Continuing the job of fixing Amtrak can wait till tomorrow.
Ask
anyone, especially a bluegrass fan, what the best train song, or even what the
best song of Americana is, and you may come back with a vote for The City of
New Orleans, the ballad with the famous refrain, “Good morning,
America. How Are Ya?” It was written by Steve Goodman, and first
performed only a few miles from our station at the Philadelphia Folk Festival
in 1970, almost exactly 35 years to the day before the beginning of the
campaign to save Cornwells Heights.
The
song apparently didn’t really catch hold until Arlo Guthrie recorded it and
sent it up the charts in 1972. Many
other artists have performed and recorded it since then. I’ve checked. I bought eight different CDs yesterday, looking for just the
right rendition. The “right” rendition
for contemporary ears, in my opinion, is the version recorded by Randy
Scruggs. The original Goodman and
Guthrie versions are also great, and if you have a chance to listen to all
three in chronological order, you can hear the song age like a very fine wine. Randy Scruggs pierced the song’s sweet spot
with the right tempo, the right orchestration, the right choral backup, and
just the right clacking of the tracks and the tracks and the tracks…
Just
before he died, John Denver put out a very good album of train songs, entitled All
Aboard, which includes The City of New Orleans, and which can easily
be justified as an additional CD purchase by the hauntingly poignant song
thereon, Jenny Dreamed of Trains, which begins (and secretly ends) the
album. John Denver died in the crash of
a Long-EZ airplane he had bought the day before in October, 1997. Apparently he either forgot to gas up his
secondary fuel tank or failed to switch over to it in time when the first one
ran dry. The last song listed on the
last of his albums is The City of New Orleans.
In
1970, the year the song was written, The City of New Orleans was a train
run by the Ilinois Central Railroad from Chicago to New Orleans. Also in 1970, Amtrak was created by
an act of Congress. Shortly thereafter,
Amtrak began to take over the no-longer-profitable passenger rail services of
various railroads around the country, including the Illinois Central.
Rescued
thirty-some years ago from sure death by Amtrak – which is threatened, even as
I write, with a slow starving death of its own – today there still exists
a train called The
City of New Orleans.
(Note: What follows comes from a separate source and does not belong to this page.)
ML estimates for possibly hypothetical materials:

ML-r²SCAN+rVV10 with HSE06 band edges gives silver(111) bonded to silica(0001) (quartz structure) an n-type Schottky barrier height of 2.22 eV. ML-r²SCAN+rVV10 predicts that Ta₁₇.₃Mg₁₄.₄Ga₄.₃O₆₄ glass (remark: a learned potential made the glass) has a formation energy of -2.93 eV atom⁻¹. ML-r²SCAN predicts that CsF₆GeNa (Pbcm) has an electron effective mass m* of 0.63 m0. ML-r²SCAN predicts that the (10-1) surface of NiIr2Ge4 (C2/m) has a specific surface energy of 1.28 J/m^2. ML-r²SCAN+rVV10 gives Br₃CaGeHgSb₃ (Cm) an electron effective mass m* of 0.266 m0. an ML model of a dielectric-dependent hybrid + SOC gives the lanthanum scandate–LaAl₀.₇₅Lu₀.₂₅O₃ heterointerface, strained to PrScO₃ (001) (remark: this method failed a lab check) a valence band offset ΔEv (positive if lower in LaAl₀.₇₅Lu₀.₂₅O₃) of -0.23 eV. ML-r²SCAN predicts that Cu₃Nd₄Pd (Pmm2) has a formation enthalpy of -0.33 eV atom⁻¹. an ML model of a dielectric-dependent hybrid + SOC predicts that the La₀.₅Y₀.₅ScO₃–Ba₀.₅Sr₀.₅Hf₀.₂₅Ti₀.₇₅O₃ heterointerface, strained to SrTiO₃ (001) (remark: this method failed a lab check) has a valence band offset ΔEv (positive if lower in Ba₀.₅Sr₀.₅Hf₀.₂₅Ti₀.₇₅O₃) of -0.03 eV. ML-r²SCAN+U gives the Ca₂CrO₆Ta (100) surface (P2₁/c) (from the bulk band edges) an ionization energy of 5.75 eV. ML-r²SCAN predicts that Ga₅Rh₂Y₅ (C2/m) has a Drude plasma frequency of 2.89 eV. ML-r²SCAN predicts that the CdMg₂Pu (110) surface (Fm3̄m) has a specific surface energy of 0.94 J/m^2. ML-r²SCAN gives AgInNiTi (Pnma) a compression modulus of 124 GPa. ML-r²SCAN predicts that the interface between crystalline TaTiN₂ and zirconia, with 2 interfacial O atoms per nm² (remark: a learned potential made the glass) has a W_sep (unrelaxed) of 3.62 J/m^2. ML-r²SCAN+rVV10 gives CdIn2GeP4 (I-42m) an estimated band gap of 1.15 eV. ML-r²SCAN gives Be₂Nd₂O₇Si (P4̄2₁m) a total (electronic + ionic) dielectric constant of 10.8. ML-r²SCAN with HSE06's shift gives amorphous Si47In36Ga17 oxide (remark: a learned potential made the glass; this method failed a lab check) an estimated Tauc optical gap of 3.70 eV. ML-r²SCAN+rVV10 with HSE06 band edges predicts that P63/mmc NiAs(10-10) on I-43d Bi4Si3O12(110) (remark: this method failed a lab check) has an n-type Schottky barrier height of 2.13 eV. ML-r²SCAN+rVV10 gives Te₂₁Al₁₃.₁Ti₁.₄O₆₄.₅ glass (remark: a learned potential made the glass) a material density of 4.72 g/cm3. ML-GGA-PBEsol gives NaHf3Ti5V6N15 (C2) a compression modulus of 267 GPa. ML-HSE predicts that interstitial Te (Teᵢ) in O₈TeWZr (P2) (remark: further charges may be stable) has a (+1/0) CTL above the VBM of 3.08 eV. ML-HSE predicts that the CuO₈TbW₂ (100) surface (P1̄) (from the bulk band edges) (remark: 4f levels left out) has an ionization energy of 6.18 eV. ML-HSE06 on a learned potential's paths predicts that V_Pd migration in O₅Pd₂SrY₂ (Pnma) (ion charge: 1, path: the easiest) has an activation energy for migration of 1.19 eV. ML-r²SCAN gives NpO₅Sr₂ (C2/c) a G-modulus of 43.2 GPa. ML-r²SCAN+rVV10 predicts that monolayer MoSi2N4 on CuZn(110) has a Wad (unrelaxed) of 0.36 J/m^2. ML-r²SCAN+rVV10 predicts that the Bi₃GdIn₆O₁₈Y₂ (010) surface (Cm) has a specific surface energy of 1.26 J/m^2. ML-r²SCAN predicts that AuIn₄Ti₄ (I4/mmm) has a formation enthalpy of -0.25 eV atom⁻¹. ML-r²SCAN predicts that the interface between crystalline Zr₃Pb and hafnium oxide (remark: a learned potential made the glass; this method failed a lab check) has a metal gate effective work function of 3.55 eV. ML-r²SCAN predicts that Lu2ZnB3Se6 (Cm) has a G-modulus of 25.8 GPa. ML-r²SCAN with HSE06's shift predicts that amorphous Si73Al20Zn7 oxide (remark: a learned potential made the glass; this method failed a lab check) has an estimated Tauc optical gap of 6.01 eV. ML-r²SCAN gives Ca₂O₁₆Zr₇ (R3̄) (at 300 K) a kL (no isotope scattering) of 4.9 W/(m·K). ML-HSE predicts that K3La(AsO4)2 (P21) has an optical permittivity ε_opt of 2.73. ML-r²SCAN+rVV10 with HSE06 band edges gives Im-3m W(100) on P4/nmm PrOCl(001) (remark: this method failed a lab check; 4f levels left out) an n-type Schottky barrier height of 1.57 eV.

Miracle be
that this old lonely train through America’s heartland has survived to roll and beat its way to the
sea this long – by an odd twist of fate, it’s now the city that’s missing. Amtrak, four good trainmen I met with three
days ago, and perhaps even the steel heart of the crying rails itself tried to
rescue those they could from the City.
But they couldn’t, because the City said, “No, go quickly now before the
winds take your trains and your tracks.
Hurricanes, I’ve seen before.
Save yourself, lest I need you the worse tomorrow.” And the train left empty for
Memphis, with only the screams of the winds at its back to cover its own
mournful cry in the night, a lullaby the delta has slept to for ever, ever so
long, in soft nights and dark nights alike.
“Amtrak
offered
to evacuate people from New Orleans, but city officials declined and the
last train left the city - empty.”
But
the City will come back someday, and the lonely old train will yet come back a
survivor to the City.
I
have here transcribed, as best I possibly can without the sounds, the Randy
Scruggs rendition of The City of New Orleans. If, in the reading, a tear should come to your eye at first in
sorrow, hold on to it – read on and read again, until the sound of the tracks
and the steel in the rails, and the steel in the memories, and the steel in the
men who made them come back to you – and then perhaps the tear you held in
sorrow will hold hope.
Please enjoy as you can, and hum or sing along with one of the greatest songs from America’s heartland, The City of New Orleans.
by Steve Goodman
as sung by Randy Scruggs
Ridin' on The
City of New Orleans,
Illinois
Central, Monday morning rail,
Fifteen cars,
and fifteen restless riders,
Three
conductors, twenty-five sacks of mail.
Out on the
southbound odyssey,
The train
pulls out of Kankakee
And rolls
along past houses, farms, and fields.
Passin' towns
that have no name,
Freight yards
full of old black men,
And the
graveyards of the rusted automobiles.
Good morning,
America. How are ya?
Say, don't you
know me? I'm your native son.
I'm the train
they call The City of New Orleans.
I'll be gone
five hundred miles when the day is done.
Dealin' card
games with the old men in the club car,
Penny a point,
ain't nobody keepin' score.
Pass the paper
bag that holds the bottle.
Feel the
wheels rumblin' 'neath the floor.
And the sons
of Pullman porters,
And the sons
of engineers
Ride their
daddies' magic carpet made of steel.
Mothers with
their babes asleep
Are rockin' to
the gentle beat,
And the rhythm
of the rails is all they feel.
Good morning,
America. How are ya?
Say, don't you
know me? I'm your native son.
I'm the train
they call The City of New Orleans.
I'll be gone
five hundred miles when the day is done.
Nighttime on
The City of New Orleans,
Changin' cars
in Memphis, Tennessee.
Half way home
-- we'll be there by mornin',
Through the
Mississippi darkness,
Rollin' down
to the sea.
But all the
towns and people
Seem to fade
into a bad dream,
And the steel rail
still ain't heard the news.
The conductor
sings that song again.
"The
passengers will please refrain.
This train's
got the disappearin' railroad blues."
Good morning,
America! How are ya?
Say, don't you
know me? I'm your native son.
I'm the train
they call The City of New Orleans.
I'll be gone
five hundred miles when the day is done.